One confusing side issue concerns those from India who keep their places. Ramdin remains Test captain and is in both ODI and Twenty20 squads; Sulieman Benn, Leon Johnson, Andre Russell, Jerome Taylor all survive, as does Holder. If it was a matter of seniority, as the Task Force report hints, Ramdin’s 62 Tests, 115 ODIs and 49 Twenty20s certainly places him in that category.

The timing of Jason Holder as Bravo’s successor also raises concerns.

Lloyd, the new chairman of selectors who elevated him to the ODI captaincy, described him as “one of the good, young players who we believe will form part of the long-term future of West Indies cricket”. He “has a very good cricketing brain and has the makings of a very good leader.”

I know Holder as a fellow member of his Barbados club, Wanderers, and fully agree with Lloyd’s assessment. But I’m apprehensive over the immense task immediately confronting him.

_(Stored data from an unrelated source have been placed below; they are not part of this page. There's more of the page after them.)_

[r2SCAN meta-GGA] VCu3 (#225): average DOS within approximately ±0.2 eV of the Fermi level = 0.534 states/eV per atom, mean magnitude of the group velocity on the Fermi surface = 2.937 10⁵ m/s
[SevenNet-l3i5 (machine-learned potential)] GaB2P2Sb (#156), pressurized to 20 GPa: V/N = 14.3 Å³ per atom
[r2SCAN+D3(BJ)] BiSbSe2Te (P21/m): average electron effective mass = 0.15 mₑ
[optPBE-vdW] CuPdSn8 (#21): formation energy = -0.08 eV/atom
[r2SCAN meta-GGA] Rb2GeCl2Br4 (#12): ρ_calc = 3.760 g cm⁻³, average nearest-neighbor distance ⟨dNN⟩ = 2.682 Å, a-axis length = 12.65 Å, lattice constant b = 7.377 Å, unit cell dimension c = 7.387 Å, lattice angle β of the conventional cell = 125.7 deg
[DFT (PBEsol)] Pd2In3 (#164), +2% axial strain in the [11-20] direction: lowest zone-center optical phonon frequency (negative if imaginary) = 89.00 cm-1
[rigid-ion Morse (force field)] rocksalt zinc oxide (#225), -0.5% axial strain in the [001] direction: energy difference ΔE with respect to the unstrained lattice = 0.188 meV atom⁻¹, applied uniaxial stress (σ > 0 for tension) = -1.343 GPa
[r2SCAN meta-GGA] silver gallium selenide (#115), +2.4% axial strain in the [110] direction: calculated E_gap = 0.26 eV [lab value: unstrained AgGaSe2 (I-42d): band gap 1.83 eV (direct)]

## Ca$_{2}$Cu$_{4}$SeO$_{3}$ (#8)
PBEsol results
G$_{Hill}$: 28.87 GPa
VRH Young's modulus: 77.95 GPa
Hill-averaged Poisson ratio: 0.350
isotropic aggregate V$_{P}$: 4.740 km/s
polycrystalline transverse sound velocity: 2.276 km/s
θ$_{D}$^el: 318.1 K

## YSc2AlN4 (Pmmm)
PBEsol results
min. optical phonon freq. at Γ (imag. as negative): -156.9 cm⁻¹

## ZrHfGeS$_{6}$ (#156)
rVV10 results
mean atomic volume: 22 Å3/atom

## Ti$_{2}$InC MAX phase
PBEsol+DMFT results
maximum long-time d-shell magnetic moment in the paramagnetic phase: 0.098 μB
largest instantaneous d-shell magnetic moment: 1.558 μB
quasiparticle mass enhancement factor m*/m$_{b}$: 1.113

DFT results

Formula; Symmetry; Case; experiment; Functional; Remark; Calculated band gap E_g [eV]
NaBiHf2O6; Imm2; +2% uniaxial strain along [001]; -; evGW0@PBEsol; -; 4.5
Na2H2ClF3; Pm; +3% biaxial strain in the (001) plane; -; rev-vdW-DF2; -; 4.6
tetragonal K4Na4SOSe2; I4mm; -; -; r2SCAN; -; 2.4
CrB-type niobium monoboride; -; +1.5% biaxial strain in the (010) plane; unstrained NbB (Cmcm): band gap 0 eV (a metal, no gap); r²SCAN+SOC; -; 0.0
fluorite-type cobalt disilicide; -; -; -; revTPSS; -; 0.0
tetragonal CdFe2SiP; I4mm; -; -; r²SCAN-L; -; 0.0
AgGaGeSe4; I-4; -; Ag0.5Ga0.5Ge0.5Se2 (alloy, I-42d): band gap 2.01 eV (UV-Vis diffuse reflectance); evGW0@r²SCAN; -; 2.4
tetragonal Ta6Zn2AlIn3; I4mm; -; -; HSE06; -; 0.0
cubic Ti3AlN; Pm-3m; -; -; HISS; -; 0.0
orthorhombic PbCdSn2Te2Se2; Pmmm; -; -; HSE06; -; 0.0
MgCd2F6; P-31m; -; -; LDA; -; 3.4
SnSSe; I212121; on the lattice of GeSSe; SnSSe (alloy, P-3m1): band gap 1.59 eV (nanostructure, diffuse reflectance); r2SCAN; -; 1.8
YZnGa5; P4/mmm; -; -; HSE06; -; 0.0
tetragonal Hf2TiC3; I4/mmm; on the lattice of Ta2TiC3; -; LDA; -; 0.0
orthorhombic La2NiZn; Amm2; at 1.5 GPa; -; r2SCAN; -; 0.0
Ga7P2As2Sb3; I-4m2; -; -; AM05; doubtful: the gap is so narrow that the bands may be crossed or inverted; 0.1
Cd2HgSTe2; Imm2; -; -; HSE06; -; 0.9
monoclinic Hf4NbVC6; C2/m; -; -; HSE06; -; 0.0
A15 Ta3Sn; -; -3.6% biaxial strain in the (001) plane, other dimensions held; unstrained Ta3Sn (A15, Pm-3n): band gap 0 eV (a metal, no gap); HSE06; -; 0.0
triclinic Pb3SiGe8; P1; -; -; AM05; -; 0.0
Pb5CdS6; C2/m; -; -; LDA; -; 0.7
CaAg2Ge2; I4/mmm; -2% uniaxial strain along [110]; -; OFR2; -; 0.0
2H beta-CuCNS; -; -0.5% biaxial strain in the (10-10) plane; unstrained CuCNS (P63mc): band gap 3.6 eV; PBEsol; -; 1.9
orthorhombic HfPd; Pmma; -; -; r²SCAN+SOC; -; 0.0
NiFeS2; P-4m2; -; -; HSE06; doubtful; 1.1
orthorhombic PdAg5; Cmmm; +0.8% biaxial strain in the (100) plane; -; HSE06; -; 0.0
hexagonal YPt6B2; P6/mmm; -; -; vdW-DF-cx; -; 0.0
monoclinic Fr2CsI3Cl6; C2/m; -; -; HSE06; -; 3.6
rhombohedral In5Ga2P5As2; R3m; at 1 GPa; -; GW (G0W0@PBE); -; 0.9
Cs2SrH4; I4/mmm; -; -; sX-LDA; -; 3.1
cubic CuAt; F-43m; -; -; HISS; -; 1.8
Fr2LuInI6; Fm-3m; -; -; DD-r²SCANH+SOC; -; 4.0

Calculated properties

[PBEsol] palladium metaarsenate (PdAs2O6) (space group P-31m, trigonal), (11-20) facet, thickness t = 4.9 Å: E_vac − E_VBM = 7.42 eV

DyOs2 in P63/mmc; r²SCAN; (ρλ)_max (worst transport axis): 12.4 ×10⁻¹⁶ Ω m²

At 23, he becomes the youngest of all West Indies captains, in any form of the game. He is at the start of a career that Lloyd is confident will be long-term. His first experience in the post is to be five ODIs in South Africa (ranked No.3 to West Indies No.8 by the ICC) and the subsequent World Cup in Australia and New Zealand, the game’s largest, most intense globally followed limited-overs tournament.

The tense environment within the team that will inevitably follow the upheavals of the past two months compounds the issue.

The challenge will either move Holder forward into the successful leader Lloyd predicts or break him as it has done to others; he is the 11th ODI captain since Viv Richards was succeeded by Richie Richardson in 1992.